● Task objective
Below are the records; copy exactly the stretch from the line containing "We ran r2SCAN on RbKNb2O6" through the line containing "We ran rev-vdW-DF2", both ends included, and nothing else.

━━━━━━━━━━━━━━━━━━━━

- Cs2AgSbCl6 double perovskite [Fm-3m], -1% biaxial strain in the (110) plane: PET-OMAD-S+D3(BJ) (machine-learned potential) elastic strain energy 0.839 meV per atom, average in-plane stress (tensile positive) -0.482 GPa
- As₂Se₃ [C2/m], +2% uniaxial strain along [001], other dimensions held: CHGNet 0.3.0+D3(BJ) (machine-learned potential) (remark: doubtful: it relaxed to a cell whose proportions differ from the given one's by over 8%) elastic strain energy 9.811 meV per atom, uniaxial stress σ (positive in tension) -0.281 GPa
- Pt₃Pd₃GeSi₂ [Amm2], +2.4% biaxial strain in the (001) plane: PET-OMat-S (machine-learned potential) elastic strain energy 4.473 meV per atom, average in-plane stress (tensile positive) 1.907 GPa
- ScAlO₃ [R32], -1.5% biaxial strain in the (10-10) plane: PET-OMAD-S (machine-learned potential) elastic strain energy 4.964 meV per atom, average in-plane stress (tensile positive) -5.408 GPa
- HfZr₃N₄ [Cmmm], +0.8% biaxial strain in the (010) plane: PET-OMat-S (machine-learned potential) elastic strain energy 2.518 meV per atom, average in-plane stress (tensile positive) 4.131 GPa
- CdAs₂O₆ [P-31m], -1.5% biaxial strain in the (0001) plane: PET-MAD-S 1.6+D3(BJ) (machine-learned potential) elastic strain energy 6.910 meV per atom, average in-plane stress (tensile positive) -6.883 GPa
- NiCu₃ [R-3m], +1% biaxial strain in the (0001) plane: MEAM (force field) elastic strain energy 2.116 meV per atom, average in-plane stress (tensile positive) 2.844 GPa
- Na₅InSe₂S₂ [P2₁], +1% uniaxial strain along [001]: PET-MAD-S 1.6 (machine-learned potential) elastic strain energy 0.156 meV per atom, uniaxial stress σ (positive in tension) 0.206 GPa
- WMoAl₁₀ [P312], -1.5% uniaxial strain along [11-20], other dimensions held: EAM (force field) elastic strain energy 1.424 meV per atom, uniaxial stress σ (positive in tension) -1.877 GPa
- Ga₅Al₃As₂Sb₆ [Pm], +0.8% uniaxial strain along [010]: DFT (PBEsol) elastic strain energy 0.349 meV per atom, uniaxial stress σ (positive in tension) 0.595 GPa
- famatinite (Cu₃SbS₄), +1.5% biaxial strain in the (001) plane: r2SCAN meta-GGA elastic strain energy 2.129 meV per atom, average in-plane stress (tensile positive) 1.213 GPa
- trigonal Te, +1.6% uniaxial strain along [11-20], other dimensions held: PET-OMAD-S+D3(BJ) (machine-learned potential) (remark: doubtful: it relaxed to a cell whose proportions differ from the given one's by over 8%) elastic strain energy 1.633 meV per atom, uniaxial stress σ (positive in tension) 1.014 GPa
- IrIn [Pm-3m], +3% biaxial strain in the (001) plane: PET-OMat-S (machine-learned potential) elastic strain energy 10.25 meV per atom, average in-plane stress (tensile positive) 4.818 GPa
- wurtzite GaN, -1% uniaxial strain along [0001]: Tersoff (force field) elastic strain energy 1.148 meV per atom, uniaxial stress σ (positive in tension) -3.212 GPa
- CoAu₂AgSn₄ [P2/m], +1% uniaxial strain along [010], other dimensions held: MACE-MPA-0 (machine-learned potential) elastic strain energy 0.702 meV per atom, uniaxial stress σ (positive in tension) 1.017 GPa
- Cd₂SeTe [P3m1], -1.5% biaxial strain in the (0001) plane: DFT (PBE) elastic strain energy 3.410 meV per atom, average in-plane stress (tensile positive) -1.105 GPa
- CdZnSeTe [P3m1], +3% biaxial strain in the (10-10) plane, other dimensions held: PBEsol+D3(BJ) (remark: doubtful: it includes the strain energy of another functional's geometry) elastic strain energy 55.45 meV per atom
- rock salt SnSe, +2% biaxial strain in the (001) plane: r2SCAN meta-GGA elastic strain energy 9.080 meV per atom, average in-plane stress (tensile positive) 2.609 GPa
- Sn₃SiSe₈ [P-3m1], -2.25% biaxial strain in the (0001) plane: PBE+D3(BJ) elastic strain energy 10.78 meV per atom, average in-plane stress (tensile positive) -3.212 GPa
- Cu3Ag3Sn2 [Pmm2], +1% biaxial strain in the (001) plane: DFT (PBEsol) (remark: doubtful) elastic strain energy 0.947 meV per atom
- AlN [F-43m], -1.6% biaxial strain in the (001) plane: DFT (PBEsol) elastic strain energy 4.876 meV per atom, average in-plane stress (tensile positive) -4.688 GPa
- Mg3Zn2O5 [C2/m], +1.6% biaxial strain in the (001) plane: PBE+D4 elastic strain energy 4.421 meV per atom, average in-plane stress (tensile positive) 4.198 GPa
- AlVSe₄, two-dimensional structure, +0.75% biaxial strain in its plane: PET-OMAD-S (machine-learned potential) elastic strain energy 0.809 meV per atom, mean in-plane stress (σ_xx + σ_yy)/2 (negative in compression) 0.509 N/m
- IrCoGeSi [P2₁], -1.5% uniaxial strain along [100]: PET-OMat-S (machine-learned potential) elastic strain energy 1.556 meV per atom, uniaxial stress σ (positive in tension) -2.533 GPa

Simulation summary

We ran PBEsol on antifluorite Li2Te in Fm-3m (at 1.5 GPa) and found that its m_h* (harmonic average over directions) is 0.434 m₀.

When Fe3Co2Mn in P4/mmm, No. 123 ((001) in-plane biaxial strain of -3%) is calculated with MEAM (force field), the energy relative to the unstrained structure is 9.305 meV atom⁻¹ and the mean in-plane stress σ_∥ (positive = tensile) is -3.497 GPa.

When TaNb3N4 in P-6m2 (+1.5% uniaxial strain along [0001]) is calculated with PW91 (remark: doubtful), the density of electronic states g(E) within roughly 0.2 eV on either side of the Fermi level is 0.081 states/eV per atom.

When hexagonal gallium phosphide (under 2 GPa) is calculated with PET-MAD-S 1.6 (machine-learned potential), the average volume per atom is 19.8 A^3/atom. Measurements on GaP (F-43m) at ambient pressure find a volume of 20.24 Å³/atom (diffraction).

We ran r2SCAN on LaCu2Si2 in I4/mmm, No. 139 (+4.5% uniaxial strain parallel to [110]) and found that its a is 4.226 Å, its unit cell dimension c is 9.737 Å, its density is 6.162 g/cc, its mean NN distance is 2.577 Å, its minimum distance from La to its nearest neighbors is 3.154 Å and its longest La–neighbour distance in the first coordination sphere is 3.294 Å. In experiments on unstrained LaCu2Si2 (ThCr2Si2 type, I4/mmm), a = 4.152, c = 9.932 Å (powder, 300 K, X-ray diffraction).

We ran PBEsol on VW3CN3 in P3m1, No. 156 ([11-20]–[1-100] shear strain: +0.75%) and found that its density of electronic states g(E) within roughly 0.2 eV on either side of the Fermi level is 0.433 states/eV per atom, its energy relative to the unstrained structure is 0.439 meV atom⁻¹ and its shear component of the stress tensor is 1.867 GPa.

When LaGdCuO4 in I4mm (-1.5% biaxial strain in the (001) plane) is calculated with PBE (remark: doubtful), the density of electronic states g(E) within roughly 0.2 eV on either side of the Fermi level is 0.107 states/eV per atom and the degree of spin polarisation around E_F is 6.50 %.

We ran r2SCAN on LaScAl2O6 in P-3m1, No. 164 and found that its average volume per atom is 11.8 A^3/atom.

We ran PBEsol on In3GaTe4 in I422, No. 97 ((001) in-plane biaxial strain of +4.5%) (remark: doubtful: the gap is so narrow that the bands may be inverted) and found that its m_h* (harmonic average over directions) is 0.447 m₀.

We ran r2SCAN on RbKNb2O6 in P4/mmm, No. 123 (+1.6% uniaxial strain parallel to [001]) and found that its calculated min. direct gap is 1.927 eV.

When PbGe3 in P3m1, No. 156 is calculated with PBE, the average volume per atom is 28.3 A^3/atom.

We ran rev-vdW-DF2 on NbW2PdSi5 in Cm, No. 8 (with the lattice vectors of NbW2GeSi5) and found that its density of electronic states g(E) within roughly 0.2 eV on either side of the Fermi level is 0.474 states/eV per atom.

We ran SCAN on ZrTi3Se8 in C222, No. 21 and found that its calculated energy band gap is 0.00 eV.

When Al4HfTiO10 in Amm2, No. 38 is calculated with LDA (remark: doubtful: it includes the strain energy of another functional's geometry), the heat of formation is -3.42 eV/atom.

When Y2TiAlO6 in P4/mmm, No. 123 is calculated with HSEsol, the calculated energy band gap is 0.00 eV.

We ran LDA on Mn3PtRu2Sb3 in P3m1, No. 156 and found that its calculated energy band gap is 0.00 eV.

When Li2AgSbBr6 in Fm-3m, No. 225 is calculated with LAK, the m_h* (harmonic average over directions) is 0.324 m₀.

When Nb4AlC3 in P63/mmc (at 4 GPa) is calculated with PBEsol, the (V − V_0)/V_0 is -1.667 %.

When AlN (aluminum nitride) in P63/mmc, No. 194 (under 2 GPa) is calculated with WC, the calculated energy band gap is 1.73 eV. When AlN (wurtzite, P63mc) at ambient pressure is measured, the band gap is 6.2 eV (300 K, direct).

When Ti2ZrWSi4 in Pm is calculated with PBE, the average volume per atom is 15.3 A^3/atom.

When MgZnSSe in P3m1, No. 156 is calculated with PBE, the m_h* (harmonic average over directions) is 0.363 m₀.

We ran PBE on Ag2YAuCl6 in Fm-3m, No. 225 (remark: doubtful) and found that its density of electronic states g(E) within roughly 0.2 eV on either side of the Fermi level is 0.167 states/eV per atom.

We ran PBE on WGeSi in I4mm, No. 107 ((001) plane strained biaxially by +2%, remaining dimensions unchanged) and found that its mean NN distance is 2.653 Å, its minimum distance from Ge to its nearest neighbors is 2.639 Å and its longest Ge–neighbour distance in the first coordination sphere is 2.755 Å.

When Mn2CoNi in Pmmm, No. 47 is calculated with r2SCAN (remark: doubtful: it includes the strain energy of another functional's geometry), the heat of formation is -0.04 eV/atom.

━━━━━━━━━━━━━━━━━━━━

● Problem solution
We ran r2SCAN on RbKNb2O6 in P4/mmm, No. 123 (+1.6% uniaxial strain parallel to [001]) and found that its calculated min. direct gap is 1.927 eV.

When PbGe3 in P3m1, No. 156 is calculated with PBE, the average volume per atom is 28.3 A^3/atom.

We ran rev-vdW-DF2 on NbW2PdSi5 in Cm, No. 8 (with the lattice vectors of NbW2GeSi5) and found that its density of electronic states g(E) within roughly 0.2 eV on either side of the Fermi level is 0.474 states/eV per atom.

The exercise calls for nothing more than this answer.